Lastly, beyond our annual meeting in Columbus, our state conference leadership has been planning to hold more limited regional meetings around our state in order to build awareness of AAUP and the state conference, to build interest in membership both within current chapters and at institutions where we currently do not have chapters, and to build a sense of unified purpose as we face potential political and institutional challenges to our shared-governance and collective-bargaining rights. So, it is possible to use such a series to accomplish goals at multiple levels. By making our speakers series an opportunity for regional gatherings, we can not only make use of the state conference’s communications to promote it but we can also increase the attention to it within our institution.
Reblogged this on Ohio Higher Ed.
Marty, you are more than welcome to steal my idea. But one modest correction: My provost, James Houpis, readily agreed to provide financial support for a day-long symposium on academic freedom, with both prominent local and national faculty leaders and my graduate students presenting papers, and which will culminate in an evening celebration of AAUP’s centennial with (I hope modest) recognition of my own retirement. But he did not do so unprompted. As you did, I went to him with the idea and I am grateful that he responded generously and without hesitation. The date of our event will be March 13, 2015, and I am happy to report that Professor Joan W. Scott, noted historian and member (and former chair) of Committee A, will be our keynote speaker. Let there be many more centennial celebrations in all regions of the country.
Hank:
Sorry for mis-remembering several of the details. As I am getting older (and I am not yet even all that old), my intentions seem to be improving in proportion to the decline of my short-term memory.

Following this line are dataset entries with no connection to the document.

# Surrogate-model predictions

Rh(110)/single-layer phosphorene by ML-r2SCAN+rVV10 => work per unit area to rigidly separate the interface 5.04 J m-2
Mg0.1875Zn0.8125Se/Al0.625In0.375As on Ge(110) by ML-HSE06 with spin–orbit coupling (remark: this method failed a lab check) => conduction-band edge of In0.375Al0.625As above that of Zn0.8125Mg0.1875Se 0.05 eV
Ca1 Mg1 O6 Ta1 Y1 [Pc], V_Ta, in the growth that favours it most by ML-r2SCAN with HSE06 band edges (remark: further charges may be stable) => defect formation enthalpy with the Fermi energy at midgap 3.87 eV
Hg2 Li6 O1 (100) surface [Fm-3m] by ML-r2SCAN => WF 2.87 eV
Cu3Au(111) on NiGe(111) (MnP structure) by ML-r2SCAN+rVV10 (remark: this method failed a lab check) => work of separation 2.51 J m-2
Bi3InSn2Se8 [C2/m], Fe on Sn's site, in the growth that favours it most by ML-r2SCAN+rVV10 with HSE06 band edges (remark: further charges may be stable) => defect formation enthalpy with the Fermi energy at midgap 0.72 eV
Mo(110) on WB(112) (α-MoB structure) by ML-r2SCAN+rVV10 (remark: this method failed a lab check) => work of separation 5.06 J m-2
amorphous Hf62Te38 oxide by ML-r2SCAN with HSE06's shift (remark: a learned potential made the glass; this method failed a lab check) => predicted Tauc gap 4.00 eV
Hf1 Na2 Se4 Si2 [C2/c], at 300 K by ML-r2SCAN => lattice thermal conductivity κ_pure of isotopically pure material 1.85 W/m-K
film of Ni(111) on LaInO3(001) by ML-r2SCAN+rVV10 with HSE06 band edges => n-type barrier height 1.58 eV
AsIr3Ga2 [P6/mmm], (10-12) surface by ML-r2SCAN => WF 4.83 eV
C22F22CoN4O6 [P21/m] by ML-r2SCAN+rVV10 => hole mass 21.3 m_e
Be1 Cd3 Te4 [P-43m], Li_Cd by ML-r2SCAN+rVV10 with HSE06 band edges (remark: further charges may be stable) => acceptor level (0/-) above Ev 0.10 eV
film of Ru(0001) on CaMoO4(112) by ML-r2SCAN+rVV10 (remark: this method failed a lab check) => work of separation 1.07 J m-2
SnBr2 [C2] by ML-r2SCAN and r2SCAN+rVV10 => static εr 23.5
B2 Ce2 Ir5 [R-3m] by ML-r2SCAN => rigidity modulus 104 GPa
PrZnPO [R-3m], neutral Pr vacancy, Pr-rich by ML-r2SCAN => E_f 7.89 eV
NiAl(110) on Li-ended LiAlO2(101) (γ-LiAlO2 structure) by ML-r2SCAN+rVV10 with HSE06 band edges => n-type barrier height 2.56 eV
BP(001) contacted by HfW2 by ML-r2SCAN with HSE06 band edges (remark: this method failed a lab check) => n-type barrier height 0.92 eV
La9 Mg4 N4 Ti3 [C2/m] by ML-r2SCAN => plasma frequency ωp 1.74 eV
Al3 Ba1 O8 [Cm] by ML-PBEsol+U => ion-clamped dielectric constant 3.40
CaMg2Bi2 [P-3m1], Cr on Bi's site by ML-r2SCAN+rVV10 with HSE06 band edges (remark: further charges may be stable) => acceptor level (0/-) above Ev 0.34 eV
amorphous Al30.1Hf5.1La3.8Si3.4O37.5N20.2 by ML-r2SCAN+rVV10 (remark: a learned potential made the glass) => formation energy relative to the pure elements -2.60 eV per atom
amorphous Te35.8O49.4N14.8 by an ML model of a learned potential => ρ_mass 4.73 g cm⁻³
BiRhSe [P213], Se vacancy by ML-DD-RSH-CAM (remark: further charges may be stable) => donor level (+/0) above Ev 0.22 eV
a-Ti0.6Zr0.4O2–Ge interface by ML-r2SCAN with hybrid band edges (remark: a learned potential made the glass; this method failed a lab check) => conduction-band edge of Ti0.6Zr0.4O2 above that of Ge 1.37 eV
Cd3 Mg1 Se4 [P-43m] by ML-HSE06 => ion-clamped dielectric constant 5.50
PdTe2/single-layer SnSe2 by ML-r2SCAN+rVV10 => work per unit area to rigidly separate the interface 0.29 J m-2
Ca3 Se4 Sr1 [Pca2_1], at 300 K by ML-r2SCAN => lattice thermal conductivity κ_pure of isotopically pure material 5.5 W/m-K
Ca1 Cr2 Cu1 F14 Mg2 [C2/c], at 300 K by ML-r2SCAN+U => lattice thermal conductivity κ_pure of isotopically pure material 2.55 W/m-K
amorphous La34Hf32Zr24Ta10 oxide by ML-r2SCAN+rVV10 (remark: a learned potential made the glass) => formation energy relative to the pure elements -3.68 eV per atom
In0.75Ga0.25As0.25P0.75/In0.125Ga0.875As on Zn0.75Cd0.25Se(110) by ML-HSE06 with spin–orbit coupling (remark: this method failed a lab check) => conduction-band edge of In0.125Ga0.875As above that of In0.75Ga0.25As0.25P0.75 -0.12 eV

About thirty yeas ago, one of my mentors in graduate school was addressing my cohort of graduate students and noted that we were older and more professionally diverse than most previous cohorts of graduate students in that department had been. I pointed out that I was clearly an exception to that rule, and he smiled and said, “Yes, that’s true, but if you’d were an automobile, you’d be a very high-mileage model.” So the inexact memory is probably attributable to damage due to things other than just ordinary aging.
Marty
There is now an initial, still skeletal, website for this event here:
http://www20.csueastbay.edu/oaa/aaup/index.html
This is an excellent idea. I have a couple of suggestions. One, include at least one (preferably more) case that was of a contingent, and maybe also one that did not get the publicity it deserved. One I can think of right off is the Douglas Giles cases, in which I was involved (and was won, more or less) at Roosevelt U in Chicago in 2005-7. Also, I think a real history of the AAUP and the fight for academic freedom would attract a lot more attention and have much greater impact if it included some honest self criticism by AAUP of it’s sometime less than stellar or consistent defense of academic freedom. I think this would be seen as so surprising (that an organization was honestly, self critically and publicly examining its own past) that the public impact (mostly positive, I think) would be magnified many times.
Thanks for reading this and I hope to get a notice soon of the schedule of events that I can send out on COCAL UPDATES.